One way to help this research is to find closest relatives for languages of Americas. And then use knowledge of said relatives for decryption of American languages.

It can be possible, as such relatives were found, or at the very least, were suspected to be found, see links below (maybe there are more):

Dené–Yeniseian is a proposed language family consisting of the Yeniseian languages of central Siberia and the Na-Dené languages of northwestern North America.

https://en.wikipedia.org/wiki/Den%C3%A9%E2%80%93Yeniseian_languages

The Eskaleut (/ɛˈskæliuːt/), Eskimo–Aleut or Inuit–Yupik–Unangan languages are a language family native to the northern portions of the North American continent and a small part of northeastern Asia.

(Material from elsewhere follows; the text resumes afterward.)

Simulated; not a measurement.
{"material": "amorphous Si₆₄Al₁₈Mg₁₁La₇ oxynitride with 25% N", "family": "silicate glasses and oxynitrides", "design": {"base": "Si", "second": "Mg", "second_percent": 11, "third": "La", "third_percent": 7, "fourth": "Al", "fourth_percent": 18, "nitrogen": 25}, "nominal_atomic_percent": {"Al": 7.01, "La": 2.72, "Mg": 4.28, "N": 15.27, "O": 45.8, "Si": 24.91}, "method": "One cell of this glass, which learned potentials quenched from the melt and DFT then relaxed. One cell's values scatter about the glass's. Springs kept the hot anions from pairing. So fast a quench leaves more disorder than a real glass has, and the composition may really crystallise or unmix. VASP then calculated the cells in r²SCAN+rVV10 at one k-point, without spin. A cell counts as relaxed if no force is over 0.15 eV/Å. A learned potential proposes how the ions follow a strain or a field, and directions in which it slides are pinned. That can leave one cell's modulus a fifth too high. The moduli are Voigt's averages, an upper bound. Neighbours are counted within 1.32 times the cation's usual distance to its three nearest anions, and their means are over the cations. The mean bond length averages each kind of bond's median. The formation energy is from the elements' crystals and molecules, whose runs had their own cutoff and k-meshes, with no correction. The electrons' responses are plain r²SCAN's. The spectrum is of independent electrons on a finer mesh, with the empty bands raised by HSE06's shift. Tauc's line is fitted where α is 30,000 to 200,000 per cm, and no gap is given where it ends well below the cells' lowest transitions. The index is at 633 nm, from ε∞ in a finite field, with that spectrum's dispersion.", "check_against_measurements": {"summary": "Against measurements on dense films and bulk glasses of oxides and oxynitrides, this method's mean error, and its root-mean-square error in a change, were: density 1% low and 5% (45 cases); Young's modulus 18% low and 21% (29 cases); index 1% high and 3% (34 cases); dielectric constant κ 3% low and 37% (76 cases); Tauc gap 13% low and 23% (31 cases, and 1 with no value). Over amorphous materials of all sorts, they were 1% high and 2% for 50 bond lengths, and 1% high and 13% for 53 coordination numbers. No formation energy or thermal conductivity was compared.", "properties": {"density": {"bar": "met", "least_change_taken_as_resolved": "12%"}, "Young's modulus": {"bar": "missed, with an error in a change of 21% (23% among films), against a bar of 11% and 64% for predicting no change", "least_change_taken_as_resolved": "26%"}, "refractive index": {"bar": "missed, with an error in a change of 4.1% among films, against a bar of 3.5% and 19% for predicting no change", "least_change_taken_as_resolved": "7%"}, "dielectric constant κ": {"bar": "missed, with an error in a change of 37% (45% among films), against a bar of 15% and 90% for predicting no change", "least_change_taken_as_resolved": "45%"}, "Tauc gap": {"bar": "missed, with an error in a change of 23%, against a bar of 9% and 39% for predicting no change", "least_change_taken_as_resolved": "26%"}, "mean bond length": {"bar": "missed, with an error in a change of 2.7% among films, against a bar of 2% and 22% for predicting no change", "least_change_taken_as_resolved": "4%"}, "mean coordination number": {"bar": "missed, with an error in a change of 13% (15% among films), against a bar of 10% and 69% for predicting no change", "least_change_taken_as_resolved": "17%"}}}, "atoms_in_the_cell": {"Al": 8, "La": 3, "Mg": 4, "N": 15, "O": 46, "Si": 24}, "density_g_per_cm3": 2.974, "youngs_modulus_gpa": 99.643, "mean_coordination": 4.205, "mean_bond_length_angstrom": 1.831, "formation_energy_ev_per_atom": -2.568, "static_dielectric_constant": 6.94, "refractive_index": 1.68, "tauc_gap_ev": 5.758, "bulk_modulus_gpa": 69.875, "shear_modulus_gpa": 39.468, "electronic_dielectric_constant": 2.779, "hse06_gap_between_levels_at_gamma_ev": 4.812, "failures": [], "structure_from_the_learned_potential": {"cubic_cell_side_angstrom": 10.959, "positions_angstrom": {"Al": [[1.698, 3.182, 8.016], [3.97, 5.04, 0.843], [1.021, 7.826, 7.456], [3.977, 9.12, 3.773], [4.572, 0.651, 0.35], [9.681, 5.675, 0.003], [2.259, 10.394, 6.187], [8.073, 0.914, 6.743]], "La": [[0.893, 0.585, 10.061], [6.972, 3.324, 2.082], [9.424, 9.279, 1.054]], "Mg": [[5.272, 8.239, 0.295], [6.446, 10.024, 7.734], [6.965, 9.798, 4.256], [2.276, 4.343, 3.165]], "N": [[3.301, 6.035, 2.463], [10.166, 8.071, 7.284], [8.169, 0.368, 0.154], [0.641, 1.531, 7.88], [9.442, 2.1, 6.588], [3.111, 8.962, 2.157], [1.084, 7.254, 3.15], [8.338, 8.528, 4.97], [5.522, 6.388, 1.356], [0.881, 0.484, 5.399], [3.205, 3.495, 6.939], [6.651, 0.173, 5.921], [3.626, 0.652, 6.157], [7.437, 7.94, 0.184], [9.504, 10.464, 6.827]], "O": [[9.127, 3.04, 1.808], [3.099, 5.386, 10.319], [1.684, 9.485, 7.527], [2.909, 0.211, 0.555], [0.271, 4.578, 2.705], [7.362, 6.023, 5.212], [0.556, 2.485, 0.891], [5.06, 7.755, 3.84], [6.389, 6.82, 8.917], [7.386, 3.517, 4.286], [7.983, 8.883, 8.633], [4.22, 6.089, 7.598], [5.204, 3.957, 8.763], [4.019, 7.698, 9.73], [1.54, 6.961, 8.837], [9.708, 6.272, 4.036], [7.486, 0.747, 8.441], [5.411, 5.06, 3.747], [5.015, 10.477, 4.057], [1.438, 7.012, 5.928], [10.249, 9.815, 9.626], [4.914, 2.223, 4.86], [2.565, 9.084, 4.853], [10.941, 8.977, 4.804], [1.949, 2.932, 9.756], [1.908, 7.413, 0.442], [0.124, 4.039, 7.959], [2.578, 3.865, 1.272], [10.144, 6.756, 1.385], [0.23, 4.79, 10.84], [2.339, 2.663, 4.472], [5.82, 1.211, 1.544], [0.662, 10.167, 1.234], [7.645, 7.103, 2.769], [5.141, 3.785, 0.443], [2.203, 0.435, 3.045], [7.076, 2.706, 10.192], [7.476, 10.106, 2.367], [4.677, 1.624, 9.903], [5.588, 10.143, 0.297], [0.069, 2.07, 3.39], [9.081, 6.552, 9.57], [8.052, 5.291, 0.802], [5.108, 8.71, 7.551], [5.713, 4.361, 6.298], [9.486, 2.198, 9.408]], "Si": [[6.852, 10.924, 1.126], [4.548, 4.497, 7.397], [9.697, 8.916, 5.858], [7.225, 6.63, 1.252], [10.726, 6.202, 2.798], [1.267, 7.997, 4.701], [2.565, 6.861, 10.008], [8.256, 7.002, 4.299], [10.693, 0.844, 6.56], [6.525, 4.662, 4.949], [4.9, 6.407, 2.963], [5.146, 0.613, 5.303], [2.166, 10.357, 1.783], [8.057, 1.442, 9.824], [1.329, 1.349, 4.067], [9.574, 9.316, 8.251], [7.754, 7.466, 9.536], [10.22, 2.686, 7.988], [4.949, 7.352, 8.325], [5.478, 3.015, 10.01], [3.482, 2.322, 5.708], [2.355, 7.416, 2.006], [1.42, 3.722, 0.113], [10.63, 3.036, 2.173]]}}, "structure_relaxed_by_dft": {"cubic_cell_side_angstrom": 10.948, "positions_angstrom": {"Al": [[1.701, 3.156, 8.079], [3.933, 5.028, 0.823], [0.999, 7.824, 7.452], [3.984, 9.109, 3.776], [4.622, 0.668, 0.364], [9.669, 5.621, 10.945], [2.253, 10.391, 6.153], [8.048, 0.973, 6.736]], "La": [[1.375, 0.057, 9.617], [6.93, 3.346, 2.101], [9.473, 9.34, 0.959]], "Mg": [[5.302, 8.228, 0.272], [6.436, 10.059, 7.74], [6.968, 9.834, 4.243], [2.264, 4.319, 3.14]], "N": [[3.3, 6.014, 2.463], [10.156, 8.09, 7.242], [8.177, 0.37, 0.138], [0.62, 1.505, 7.903], [9.443, 2.125, 6.606], [3.096, 8.958, 2.175], [1.079, 7.246, 3.149], [8.306, 8.528, 4.948], [5.508, 6.385, 1.322], [0.867, 0.474, 5.418], [3.181, 3.494, 6.954], [6.636, 0.212, 5.915], [3.609, 0.664, 6.179], [7.449, 7.944, 0.187], [9.458, 10.466, 6.787]], "O": [[9.08, 3.093, 1.846], [3.19, 5.413, 10.239], [1.7, 9.539, 7.586], [2.978, 0.221, 0.577], [0.266, 4.569, 2.754], [7.352, 6.019, 5.238], [0.54, 2.414, 1.037], [5.041, 7.731, 3.843], [6.367, 6.847, 8.914], [7.373, 3.492, 4.329], [7.964, 8.884, 8.621], [4.199, 6.11, 7.596], [5.204, 3.967, 8.759], [4.001, 7.775, 9.699], [1.527, 7.039, 8.863], [9.694, 6.284, 4.049], [7.482, 0.773, 8.436], [5.443, 5.051, 3.718], [5.002, 10.476, 4.066], [1.456, 7.046, 5.938], [10.281, 9.811, 9.54], [4.873, 2.235, 4.847], [2.565, 9.089, 4.864], [10.928, 8.985, 4.78], [1.955, 2.82, 9.794], [1.925, 7.376, 0.451], [0.162, 4.033, 7.977], [2.54, 3.88, 1.244], [10.131, 6.709, 1.38], [0.198, 4.683, 10.833], [2.311, 2.647, 4.459], [5.853, 1.208, 1.565], [0.746, 10.091, 1.043], [7.601, 7.034, 2.778], [5.08, 3.742, 0.466], [2.087, 0.427, 3.022], [7.034, 2.704, 10.227], [7.512, 10.094, 2.367], [4.678, 1.594, 9.863], [5.612, 10.132, 0.3], [10.902, 2.07, 3.5], [9.087, 6.554, 9.558], [8.023, 5.278, 0.76], [5.097, 8.74, 7.519], [5.665, 4.375, 6.288], [9.399, 2.333, 9.4]], "Si": [[6.883, 10.908, 1.125], [4.517, 4.507, 7.405], [9.668, 8.922, 5.817], [7.217, 6.619, 1.235], [10.707, 6.19, 2.805], [1.264, 7.999, 4.682], [2.589, 6.863, 9.996], [8.228, 6.992, 4.294], [10.656, 0.866, 6.561], [6.515, 4.66, 4.96], [4.905, 6.395, 2.938], [5.128, 0.633, 5.308], [2.171, 10.354, 1.753], [8.054, 1.479, 9.824], [1.267, 1.349, 4.077], [9.53, 9.321, 8.199], [7.754, 7.461, 9.533], [10.208, 2.701, 8.024], [4.935, 7.38, 8.305], [5.447, 3.01, 10.006], [3.448, 2.334, 5.712], [2.366, 7.404, 2.017], [1.343, 3.561, 0.154], [10.576, 3.03, 2.244]]}}, "run_times": ["melt and quench on the learned potential PET-MAD-S 1.6 (with VASP's single points, to correct its pressure), 6 runs (100 to 103 atoms): 4,773 to 7,863 s each on 4 vCPUs (AMD EPYC).", "r²SCAN+rVV10 relaxation in VASP, 6 runs (100 to 103 atoms): 232 to 613 s each on 16 vCPUs (AMD EPYC, Intel Xeon).", "r²SCAN response to a field in VASP, 4 runs (100 to 103 atoms): 1,435 to 3,998 s each on 16 vCPUs (AMD EPYC).", "r²SCAN+rVV10 force constants in VASP, 4 runs (100 to 103 atoms): 608 to 722 s each on 16 vCPUs (AMD EPYC).", "r²SCAN+rVV10 elastic constants in VASP, 6 runs (100 to 103 atoms): 733 to 987 s each on 16 vCPUs (AMD EPYC, Intel Xeon).", "HSE06 levels in VASP, 4 runs (100 to 103 atoms): 152 to 198 s each on 16 vCPUs (AMD EPYC).", "r²SCAN optical spectrum in VASP, 4 runs (100 to 103 atoms): 351 to 801 s each on 16 vCPUs (AMD EPYC, Intel Xeon)."]}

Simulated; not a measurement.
{"formula": "NiV5(PO4)6", "space_group": "P1", "property": "relaxed structure and formation energy", "method": {"name": "r²SCAN+U (U = 2.4 eV on Ni and 1 eV on V)", "program": "dft", "known_error": "On oxides and halides with a U in our tests, it missed measured formation enthalpies by 0.03 eV per atom and volumes by 1% on average. Its competing phases and elements may have used any of our builds. Put on one zero, their energies agreed within 0.13 meV per atom in nine of ten, but about one magnetic run in fifty ended in another state."}, "notes": ["A learned potential took the relaxation's first steps, and DFT finished it. No distortion of lower symmetry was looked for, except any that an order of spins or orbitals brings, so the crystal may be unstable against one.", "The hull is built from a list of measured and predicted phases of these elements, in the same method. Most of those were relaxed by a learned potential and then loosely by DFT, which in a few left the potential's cell as it was.", "The energies of the metals with a U, and of O₂, F₂ and Cl₂, each have a shift that is fitted to measured formation enthalpies.", "A label such as V1 counts that element's sites, in the structure's order.", "The formation energy is relative to Ni's fitted energy, V's fitted energy, black P (measured enthalpies usually start from red P or else from white P, which lies higher) and O₂'s fitted energy.", "In our tests on oxides, the gap in r²SCAN with a U missed measured ones by 0.5 eV on average, and was about as often too wide as too narrow.", "r²SCAN+U can choose the wrong magnetic order, or give one to a crystal that really has none.", "With a U, an order of the d orbitals can distort a crystal far more than it really does."], "caution": "Some of these results are doubtful; see the notes after them.", "values": {"formation_energy_eV_per_atom": -2.425, "energy_above_hull_meV_per_atom": 62, "band_gap_eV": 0.23, "gap_is_direct": true, "least_direct_gap_eV": 0.23, "density_g_per_cm3": 3.44, "volume_Å3_per_atom": 11.83, "magnetic_order": "ferrimagnetic", "kind_of_order_is_decided_in_this_method": false, "net_moment_μB_per_formula_unit": 1.0, "dimensions_of_bonding": 3, "is_polar": true, "nearest_neighbours_Å": {"P–O": 1.48, "V–O": 1.83, "Ni–O": 1.97}, "neighbours": {"Ni": "6 O at 1.97 to 2.15 Å [NiO₆ octahedron, angles 76 to 101°]", "V1": "6 O at 2.02 to 2.12 Å [VO₆ octahedron, angles 75 to 103°]", "V2": "6 O at 1.93 to 2.08 Å [VO₆ octahedron, angles 77 to 99°]", "V3": "6 O at 1.83 to 1.99 Å [VO₆ octahedron, angles 80 to 99°]", "V4": "6 O at 2.13 to 2.19 Å", "V5": "6 O at 1.86 to 2.02 Å [VO₆ octahedron, angles 78 to 99°]", "P1, P2, P3, P4, P5 and P6": "4 O at 1.48 to 1.57 Å", "O1, O4, O8, O9, O12, O13, O16, O17 and O21": "1 P at 1.50 to 1.54 Å and 1 V at 1.83 to 1.97 Å (P–O–V 152 to 154°)", "O2, O6, O10, O11, O14, O15, O18, O19 and O23": "1 P at 1.55 to 1.57 Å and 2 V at 1.97 to 2.19 Å", "O3, O7 and O22": "1 P at 1.53 to 1.54 Å, 1 V at 2.02 to 2.07 Å and 1 Ni at 2.10 to 2.15 Å", "O5, O20 and O24": "1 P at 1.48 Å and 1 Ni at 1.97 Å (P–O–Ni 147 to 148°)"}, "shortest_distances_of_other_pairs_Å": {"Ni–V": 2.87, "V–V": 2.88}, "lowest_mixture_of_other_formulas": [{"formula": "VPO4", "space_group": "Cmcm", "share_of_atoms": 0.667, "formation_energy_eV_per_atom": -2.574, "structure_is_from": "the Materials Project"}, {"formula": "Ni(VO)2(PO4)2", "space_group": "P2_1/c", "share_of_atoms": 0.139, "formation_energy_eV_per_atom": -2.372, "structure_is_from": "the Materials Project"}, {"formula": "Ni2P2O7", "space_group": "P2_1/c", "share_of_atoms": 0.102, "formation_energy_eV_per_atom": -2.1, "structure_is_from": "the Materials Project"}, {"formula": "VP2O7", "space_group": "P-1", "share_of_atoms": 0.093, "formation_energy_eV_per_atom": -2.462, "structure_is_from": "Alexandria"}], "energy_above_that_mixture_meV_per_atom": 62}, "structure": {"cell": {"a": 8.322, "b": 8.341, "c": 8.409, "alpha": 61.24, "beta": 61.39, "gamma": 61.6}, "sites": [["Ni", "1a", 0, 0, 0], ["V", "1a", 0.1412, 0.1411, 0.1425], ["V", "1a", 0.2851, 0.2812, 0.2845], ["V", "1a", 0.4967, 0.4975, 0.4997], ["V", "1a", 0.6409, 0.6386, 0.6423], ["V", "1a", 0.7863, 0.7848, 0.7869], ["P", "1a", 0.0961, 0.3922, 0.6886], ["P", "1a", 0.1871, 0.8924, 0.601], ["P", "1a", 0.3926, 0.6872, 0.1004], ["P", "1a", 0.5974, 0.184, 0.8934], ["P", "1a", 0.6877, 0.0977, 0.3948], ["P", "1a", 0.8924, 0.5975, 0.187], ["O", "1a", 0.0274, 0.8204, 0.6443], ["O", "1a", 0.0495, 0.3933, 0.1975], ["O", "1a", 0.092, 0.2392, 0.8872], ["O", "1a", 0.1338, 0.3267, 0.533], ["O", "1a", 0.1607, 0.9547, 0.7523], ["O", "1a", 0.1956, 0.0508, 0.3992], ["O", "1a", 0.2395, 0.888, 0.0942], ["O", "1a", 0.2547, 0.4731, 0.635], ["O", "1a", 0.3232, 0.5311, 0.1375], ["O", "1a", 0.3891, 0.7324, 0.5713], ["O", "1a", 0.3931, 0.1919, 0.05], ["O", "1a", 0.471, 0.6335, 0.2577], ["O", "1a", 0.5335, 0.1357, 0.3236], ["O", "1a", 0.5518, 0.7052, 0.9004], ["O", "1a", 0.5692, 0.3864, 0.7339], ["O", "1a", 0.6329, 0.255, 0.4739], ["O", "1a", 0.6427, 0.0252, 0.8219], ["O", "1a", 0.7068, 0.8959, 0.5524], ["O", "1a", 0.7322, 0.5682, 0.3886], ["O", "1a", 0.748, 0.1572, 0.9588], ["O", "1a", 0.8224, 0.6413, 0.0281], ["O", "1a", 0.888, 0.0955, 0.2404], ["O", "1a", 0.8941, 0.5526, 0.7078], ["O", "1a", 0.9574, 0.7489, 0.1606]], "relaxed_in": "r²SCAN+U (U = 2.4 eV on Ni and 1 eV on V)", "before_relaxation": {"source": "a calculated one from the Materials Project", "space_group": "R3", "cell": {"a": 8.618, "c": 20.674}, "sites": [["Ni", "3a", 0, 0, 0], ["V", "3a", 0, 0, 0.1418], ["V", "3a", 0, 0, 0.286], ["V", "3a", 0, 0, 0.5001], ["V", "3a", 0, 0, 0.6428], ["V", "3a", 0, 0, 0.787], ["P", "9b", 0.0002, 0.2944, 0.3939], ["P", "9b", 0.0008, 0.706, 0.8943], ["O", "9b", 0.0055, 0.7975, 0.9563], ["O", "9b", 0.0072, 0.8318, 0.5665], ["O", "9b", 0.0176, 0.1853, 0.073], ["O", "9b", 0.0176, 0.1983, 0.4536], ["O", "9b", 0.1401, 0.4686, 0.9995], ["O", "9b", 0.143, 0.6736, 0.5], ["O", "9b", 0.1668, 0.4874, 0.3852], ["O", "9b", 0.1675, 0.6787, 0.8825]]}}, "notes_on_the_results": {"notes": ["The crystal's structure is within 0.1 Å of space group R3.", "The crystal's relaxation began in space group R3 with 36 atoms in the primitive cell, and didn't keep that symmetry.", "Through its 6 O, Ni shares a face with 1 V, and corners with 6 P. Through its 6 O, V1 shares faces with 1 Ni and 1 V, and corners with 6 P. Through their 6 O, V2, V3 and V5 each share a face with 1 V, and corners with 6 P. Through its 6 O, V4 shares faces with 2 V, and corners with 6 P. Through its 4 O, each P shares corners with 1 Ni and 5 V.", "No other structure of this formula was found to lie lower.", "The magnetic order is undecided, since the lowest states are too close to rank with confidence.", "Occupations of the d shells' natural orbitals, out of 1 for each spin, with U = 2.4 eV on Ni and 1 eV on V: Ni, majority 1.00 × 3, 0.99 × 2 and minority 1.00 × 2, 0.99, 0.12, 0.11; V1, majority 0.99, 0.98, 0.23, 0.20, 0.13 and minority 0.19, 0.18, 0.09, 0.07, 0.06; V2, majority 0.98, 0.97, 0.24, 0.21, 0.14 and minority 0.20, 0.19, 0.10, 0.07 × 2; V3, majority 0.98, 0.31, 0.30, 0.23, 0.22 and minority 0.28, 0.27, 0.19 × 2, 0.12. Other sites are left out.", "The electrons with a U may settle in several states, and this is the lowest that a search found in this cell. The orbitals with a U have less symmetry than the starting structure, and the atoms were free to follow.", "The band gap is direct, at a point near k = (0.59, −0.01, 0.32). Both edges of the gap belong to the majority spin. The valence bands are as high at the zone-boundary point k = (0.5, 0, 0.5), to within 0.01 eV. Here k is in the reciprocal axes of the conventional cell."]}, "run_times": {"relaxation_and_ground_state": ["The learned potential PET-OMat, first guess at the structure, which DFT may not use (36 atoms): 16 s on 4 vCPUs (AMD EPYC).", "r²SCAN+U single point (36 atoms, 3×3×3 k-mesh, spin-polarised): 40 s on 16 vCPUs (AMD EPYC).", "r²SCAN+U search for the lowest filling of the orbitals, 3 runs (36 atoms, spin-polarised, light settings): from 74 s (8 k-points) to 34 min (9 k-points) on 4 vCPUs (AMD EPYC), summing to 59 min.", "r²SCAN+U single point, 66 runs: from 29 s (36 atoms, 48 k-points, light settings) to 11 min (72 atoms, 96 k-points, spin-polarised) on 16 vCPUs (AMD EPYC), summing to 1.7 h.", "r²SCAN+U relaxation, 12 runs (spin-polarised): from 3.4 min (36 atoms, 5×5×5 k-mesh, 2 steps) to 10 min (36 atoms, 48 k-points, 20 steps) on 16 vCPUs (AMD EPYC), summing to 71 min.", "r²SCAN+U single point with band energies, 2 runs (36 atoms, 192 k-points, spin-polarised): 3.0 min (bands at 52 k-points) and 4.8 min (bands at 230 k-points) on 16 vCPUs (AMD EPYC).", "Together these used 53 vCPU-hours."]}}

https://en.wikipedia.org/wiki/Eskaleut_languages

Dené–Caucasian is a proposed language family that includes widely-separated language groups spoken in the Northern Hemisphere: Sino-Tibetan languages, Yeniseian languages, Burushaski and North Caucasian languages in Asia; Na-Dené languages in North America; and the Vasconic languages from Europe (including Basque).

https://en.wikipedia.org/wiki/Den%C3%A9%E2%80%93Caucasian_languages

And once you figured out some of American languages this way (i.e. learned it), you can use said knowledge to help decrypt other American languages, especially language of neighbors of speakers of said American language.